Sea, old sculptor, carves from the western ramparts
Stack and cave and skerry,
Sweep harpist, with sagas of salt and stone.

George Mackay Brown

Amongst the many beauties of Orkney are the beaches which fringe the bays and ayres of the inner coast. These are dynamic forms, changing shape with the seasons and gradually retreating landward as sea level rises. The most dramatic changes occur during storms, when sand and gravel ridges migrate or are breached by sea. The lagoons or oyces may switch between fresh and salt water. Over time, the lagoons fill with sediment and vegetation to leave reed-covered bogs. These features are typical of submerging coastlines.

  • The outer coast of Orkney is an outstanding location to study the erosion of hard rock coasts. Evidence of major erosion is not hard to find. The great bowl of Enegars corrie is losing its edge to the sea. The egg-shaped headland of Marwick Head is a dome half lost.

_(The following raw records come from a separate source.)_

Formula  Space group  Case  Theory  Result
wolframite-type ScNbO4  P2/c  Zn substituting for Nb, 1 in 4  hybrid DFT (HSE06)  lattice constant a 4.800 Å; lattice constant b 5.711 Å; lattice constant c 5.118 Å; mean distance from the doped site to its 6 nearest neighbours 2.041 Å; change in volume per atom 0.866 %
orthorhombic Sc5Ge2Te2  #64  As incorporated on the Ge sublattice, sublattice concentration 1/8  DFT (r2SCAN)  lattice constant a 14.29 Å; lattice constant b 7.412 Å; lattice constant c 7.427 Å; mean distance from the doped site to its 9 nearest neighbours 2.848 Å; change in volume per atom -0.181 %
AuO  I41/a  N substituting for O, 1 in 16  DFT (r2SCAN)  lattice constant a 6.820 Å; lattice constant c 9.856 Å; mean distance from the doped site to its 3 nearest neighbours 1.975 Å; change in volume per atom 0.341 %
WNi12Zn3  P4/mmm  Co substituting for Ni (site 4 of 5), 4.17% Co  DFT (r2SCAN)  lattice constant a 3.561 Å; lattice constant c 14.07 Å; mean distance from the doped site to its 12 nearest neighbours 2.512 Å; change in volume per atom 0.007 %
SiS2  P21/c  Sn substituting for Si, 1 in 12  r2SCAN+D3(BJ)  lattice constant a 6.213 Å; lattice constant b 7.877 Å; lattice constant c 5.888 Å; mean distance from the doped site to its 4 nearest neighbours 2.398 Å; change in volume per atom 2.245 %
monoclinic intermetallic CoNi2Sn4  #12  -  DFT (r2SCAN)  lattice constant a 12.21 Å; lattice constant b 4.014 Å; lattice constant c 5.217 Å; density 8.762 g/cm³; mean distance to the nearest neighbour 2.561 Å; β of the conventional cell 105.1 °
orthorhombic hafnium manganese silicide HfMnSi  #62  -  DFT (PBEsol)  lattice constant a 6.450 Å; lattice constant b 3.619 Å; lattice constant c 7.506 Å
α-triphosphorus pentanitride  #15  Sn incorporated on the P sublattice (site 1 of 2), sublattice concentration 1/12  DFT (r2SCAN)  lattice constant a 8.238 Å; lattice constant b 5.892 Å; lattice constant c 9.358 Å; mean distance from the doped site to its 4 nearest neighbours 1.958 Å; change in volume per atom 3.993 %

  • Orkney is a dissected landmass drowned by postglacial sea level rise. A drop in sea level of just 35 m would unite the archipelago into a single island. The individual islands may represent hills that formed the watershed areas of preglacial drainage basins but it is linear glacial erosion which has separated one island from another and severed Orkney from the rest of Scotland.

  • World coasts have seen sea-level variation of approximately 100 metres within the past 11,500 years through melting of the ice caps. When the ice caps melt the sea level rises globally (eustatically). The relative sea-level at any location is measured proportionate to the nearby land, which is itself subject to tectonic movement both up and down.